• [Study text]
Mineral oils which comprise detergent additives and have improved cold flowability
Abstract
The invention provides for the use of at least one oil-soluble polyoxyalkylene compound, this polyoxyalkylene compound being an oil-soluble ester, ether or ether/ester of alkoxylated polyols having at least three repeat alkoxy units derived from alkylene oxides having from 2 to 5 carbon atoms per OH group of the polyol which bears at least two aliphatic hydrocarbon radicals having from 12 to 30 carbon atoms for improving the response behavior of mineral oil cold flow improvers in middle distillates which comprise at least one ashless, nitrogen-containing detergent additive which is an oil-soluble amphiphilic compound which comprises at least one alkyl or alkenyl radical which is bonded to a polar group, the alkyl or alkenyl radical comprising from 10 to 500 carbon atoms and the polar group comprising 2 or more nitrogen atoms.
Claims
exact text as granted — not AI-modifiedThe invention claimed is:
1. A method for improving the response behavior of a mineral oil cold flow improver in a middle distillate, said method comprising adding to the middle distillate at least one oil-soluble polyoxyalkylene compound, this polyoxyalkylene compound being an oil-soluble ester, ether or ether/ester of alkoxylated polyols having at least three repeat alkoxy units derived from alkylene oxides having from 2 to 5 carbon atoms per OH group of the polyol which bears at least two aliphatic hydrocarbon radicals having from 12 to 30 carbon atoms, said mineral oil cold flow improver comprising at least one ashless, nitrogen-containing detergent additive which is an oil-soluble amphiphilic compound which comprises at least one alkyl or alkenyl radical which is bonded to a polar group, the alkyl or alkenyl radical comprising from 10 to 500 carbon atoms and the polar group comprising 2 or more nitrogen atoms.

• [Instructions]
a) List the three ranges of carbon atoms given in claim 1 of the mineral oil patent text, and state what each range applies to.
b) In one or two sentences, explain for what purpose the mineral oil patent text has an oil-soluble polyoxyalkylene compound added to the middle distillate.

• [Input data]

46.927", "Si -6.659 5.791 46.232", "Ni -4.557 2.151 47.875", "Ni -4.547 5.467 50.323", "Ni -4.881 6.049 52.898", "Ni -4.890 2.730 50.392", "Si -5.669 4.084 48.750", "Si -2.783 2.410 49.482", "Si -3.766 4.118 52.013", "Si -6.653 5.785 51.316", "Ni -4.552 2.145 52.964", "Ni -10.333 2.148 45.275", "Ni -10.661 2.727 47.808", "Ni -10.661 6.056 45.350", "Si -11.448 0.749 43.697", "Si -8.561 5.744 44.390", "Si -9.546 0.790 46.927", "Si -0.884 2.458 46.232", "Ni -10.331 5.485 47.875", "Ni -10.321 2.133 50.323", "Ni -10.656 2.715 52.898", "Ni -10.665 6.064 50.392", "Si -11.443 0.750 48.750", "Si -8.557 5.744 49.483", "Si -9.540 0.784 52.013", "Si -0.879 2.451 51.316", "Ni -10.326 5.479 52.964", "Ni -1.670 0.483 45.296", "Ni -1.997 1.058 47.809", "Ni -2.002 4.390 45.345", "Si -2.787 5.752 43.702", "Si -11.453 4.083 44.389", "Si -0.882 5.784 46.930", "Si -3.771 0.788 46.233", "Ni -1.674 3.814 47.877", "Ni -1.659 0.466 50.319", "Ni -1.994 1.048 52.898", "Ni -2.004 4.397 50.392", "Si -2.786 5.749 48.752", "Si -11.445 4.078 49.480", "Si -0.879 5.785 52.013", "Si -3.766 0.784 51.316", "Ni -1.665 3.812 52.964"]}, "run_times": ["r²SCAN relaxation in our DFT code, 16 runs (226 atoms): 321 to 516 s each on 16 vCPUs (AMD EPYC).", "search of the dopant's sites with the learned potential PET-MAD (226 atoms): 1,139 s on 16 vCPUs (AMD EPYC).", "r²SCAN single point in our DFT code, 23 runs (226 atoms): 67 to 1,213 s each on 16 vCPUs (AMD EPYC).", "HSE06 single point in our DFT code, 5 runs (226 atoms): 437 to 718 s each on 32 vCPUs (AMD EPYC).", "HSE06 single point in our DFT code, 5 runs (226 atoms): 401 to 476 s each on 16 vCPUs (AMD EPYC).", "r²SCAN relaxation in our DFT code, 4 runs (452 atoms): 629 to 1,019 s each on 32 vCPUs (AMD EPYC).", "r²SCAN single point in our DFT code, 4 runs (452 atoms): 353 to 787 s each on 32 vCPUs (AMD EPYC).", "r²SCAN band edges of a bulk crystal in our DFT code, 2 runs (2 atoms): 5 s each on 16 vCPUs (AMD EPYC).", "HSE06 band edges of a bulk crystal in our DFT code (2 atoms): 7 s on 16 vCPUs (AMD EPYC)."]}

--

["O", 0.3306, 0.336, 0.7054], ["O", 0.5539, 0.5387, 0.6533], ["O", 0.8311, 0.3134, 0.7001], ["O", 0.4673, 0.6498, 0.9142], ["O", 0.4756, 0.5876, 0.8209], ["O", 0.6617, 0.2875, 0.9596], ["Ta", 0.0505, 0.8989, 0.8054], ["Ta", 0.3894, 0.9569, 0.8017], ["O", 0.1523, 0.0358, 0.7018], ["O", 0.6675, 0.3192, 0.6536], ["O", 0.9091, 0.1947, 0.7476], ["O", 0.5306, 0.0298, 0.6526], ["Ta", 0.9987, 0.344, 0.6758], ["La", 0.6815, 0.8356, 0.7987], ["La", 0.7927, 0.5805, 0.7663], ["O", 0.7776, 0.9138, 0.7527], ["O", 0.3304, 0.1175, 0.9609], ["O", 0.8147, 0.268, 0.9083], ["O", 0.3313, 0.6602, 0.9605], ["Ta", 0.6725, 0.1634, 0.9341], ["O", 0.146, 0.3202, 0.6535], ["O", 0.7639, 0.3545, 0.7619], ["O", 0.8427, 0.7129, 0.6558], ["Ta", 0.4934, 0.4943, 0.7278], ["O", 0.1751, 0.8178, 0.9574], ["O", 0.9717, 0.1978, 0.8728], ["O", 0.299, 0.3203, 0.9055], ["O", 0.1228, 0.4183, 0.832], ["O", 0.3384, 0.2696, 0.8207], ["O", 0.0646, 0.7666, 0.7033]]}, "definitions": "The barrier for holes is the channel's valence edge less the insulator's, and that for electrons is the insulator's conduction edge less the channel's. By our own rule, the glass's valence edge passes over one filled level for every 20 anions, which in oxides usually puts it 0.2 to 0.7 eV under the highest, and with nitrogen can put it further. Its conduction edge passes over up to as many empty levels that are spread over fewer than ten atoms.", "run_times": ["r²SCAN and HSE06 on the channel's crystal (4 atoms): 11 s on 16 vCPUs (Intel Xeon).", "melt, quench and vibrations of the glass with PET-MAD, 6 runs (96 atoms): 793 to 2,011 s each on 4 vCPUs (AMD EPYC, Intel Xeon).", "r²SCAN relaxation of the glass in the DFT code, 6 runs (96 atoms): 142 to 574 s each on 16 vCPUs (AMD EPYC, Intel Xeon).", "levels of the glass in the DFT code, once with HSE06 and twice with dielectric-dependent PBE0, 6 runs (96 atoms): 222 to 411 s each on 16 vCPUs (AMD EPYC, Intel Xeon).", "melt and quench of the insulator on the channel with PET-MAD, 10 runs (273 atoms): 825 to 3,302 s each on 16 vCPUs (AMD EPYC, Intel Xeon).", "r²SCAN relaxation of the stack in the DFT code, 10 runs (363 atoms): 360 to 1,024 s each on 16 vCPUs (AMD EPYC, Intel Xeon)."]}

--

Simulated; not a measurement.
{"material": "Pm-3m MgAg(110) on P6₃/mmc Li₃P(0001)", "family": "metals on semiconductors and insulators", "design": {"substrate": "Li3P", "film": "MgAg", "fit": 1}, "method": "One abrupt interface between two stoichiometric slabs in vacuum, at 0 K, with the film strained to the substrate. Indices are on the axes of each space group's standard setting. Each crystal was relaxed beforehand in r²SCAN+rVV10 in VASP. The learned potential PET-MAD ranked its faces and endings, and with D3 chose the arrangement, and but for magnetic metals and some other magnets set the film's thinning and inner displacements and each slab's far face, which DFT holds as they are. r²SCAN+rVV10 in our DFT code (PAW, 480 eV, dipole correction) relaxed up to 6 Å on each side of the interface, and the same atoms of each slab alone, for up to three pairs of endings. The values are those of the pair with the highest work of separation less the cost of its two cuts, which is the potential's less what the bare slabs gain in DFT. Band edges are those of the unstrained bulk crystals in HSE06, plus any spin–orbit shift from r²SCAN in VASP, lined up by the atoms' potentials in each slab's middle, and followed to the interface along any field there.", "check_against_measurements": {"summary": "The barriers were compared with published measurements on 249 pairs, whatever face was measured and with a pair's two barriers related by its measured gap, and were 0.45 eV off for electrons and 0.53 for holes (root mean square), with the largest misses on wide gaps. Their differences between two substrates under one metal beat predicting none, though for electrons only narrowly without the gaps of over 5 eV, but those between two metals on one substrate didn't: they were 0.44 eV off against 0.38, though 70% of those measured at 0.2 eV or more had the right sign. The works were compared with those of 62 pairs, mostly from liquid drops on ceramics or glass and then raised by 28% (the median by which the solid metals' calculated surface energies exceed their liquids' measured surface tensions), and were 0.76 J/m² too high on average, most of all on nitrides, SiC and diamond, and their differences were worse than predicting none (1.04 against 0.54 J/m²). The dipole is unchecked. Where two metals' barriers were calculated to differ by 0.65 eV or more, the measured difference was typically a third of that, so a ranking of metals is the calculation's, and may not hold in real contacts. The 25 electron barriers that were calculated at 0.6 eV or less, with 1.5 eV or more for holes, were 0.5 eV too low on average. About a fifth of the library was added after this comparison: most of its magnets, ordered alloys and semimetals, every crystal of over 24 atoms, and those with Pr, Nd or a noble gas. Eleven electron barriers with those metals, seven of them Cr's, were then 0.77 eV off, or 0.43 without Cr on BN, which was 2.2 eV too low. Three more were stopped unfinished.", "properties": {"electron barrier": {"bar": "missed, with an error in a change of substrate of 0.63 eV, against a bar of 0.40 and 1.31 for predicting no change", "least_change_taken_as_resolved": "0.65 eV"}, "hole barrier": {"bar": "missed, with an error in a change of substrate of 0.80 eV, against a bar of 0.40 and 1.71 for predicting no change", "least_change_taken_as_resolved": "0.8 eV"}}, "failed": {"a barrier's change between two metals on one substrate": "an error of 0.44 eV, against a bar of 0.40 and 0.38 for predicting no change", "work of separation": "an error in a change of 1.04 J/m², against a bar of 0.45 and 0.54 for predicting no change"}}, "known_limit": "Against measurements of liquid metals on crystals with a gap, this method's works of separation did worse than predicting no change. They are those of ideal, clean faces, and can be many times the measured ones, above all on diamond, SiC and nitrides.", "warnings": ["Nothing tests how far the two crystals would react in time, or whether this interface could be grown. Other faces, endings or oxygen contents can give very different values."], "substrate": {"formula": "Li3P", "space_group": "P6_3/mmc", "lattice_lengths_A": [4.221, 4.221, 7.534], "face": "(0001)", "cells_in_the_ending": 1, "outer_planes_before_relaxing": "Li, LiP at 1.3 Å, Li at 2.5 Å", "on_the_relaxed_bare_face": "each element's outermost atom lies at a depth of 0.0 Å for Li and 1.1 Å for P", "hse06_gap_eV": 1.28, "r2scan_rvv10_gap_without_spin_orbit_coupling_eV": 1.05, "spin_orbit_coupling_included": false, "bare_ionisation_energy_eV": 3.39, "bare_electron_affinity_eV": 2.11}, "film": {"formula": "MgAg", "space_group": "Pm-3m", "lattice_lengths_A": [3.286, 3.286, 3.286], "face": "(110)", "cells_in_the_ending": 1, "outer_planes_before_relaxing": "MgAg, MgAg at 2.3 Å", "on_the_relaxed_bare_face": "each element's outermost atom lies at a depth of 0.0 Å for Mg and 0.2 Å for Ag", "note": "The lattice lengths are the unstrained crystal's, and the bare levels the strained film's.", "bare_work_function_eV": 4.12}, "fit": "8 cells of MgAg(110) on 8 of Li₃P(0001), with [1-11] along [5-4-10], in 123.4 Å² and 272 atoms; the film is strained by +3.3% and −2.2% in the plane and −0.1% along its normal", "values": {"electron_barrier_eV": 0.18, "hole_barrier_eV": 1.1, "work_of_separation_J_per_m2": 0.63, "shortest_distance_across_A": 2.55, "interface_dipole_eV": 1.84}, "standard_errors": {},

• [Answers given]
a)
- From 2 to 5 carbon atoms: the alkylene oxides from which the repeat alkoxy units are derived
- From 12 to 30 carbon atoms: the aliphatic hydrocarbon radicals
- From 10 to 500 carbon atoms: the alkyl or alkenyl radical

b) The compound is added to improve the response behavior of a mineral oil cold flow improver in the middle distillate.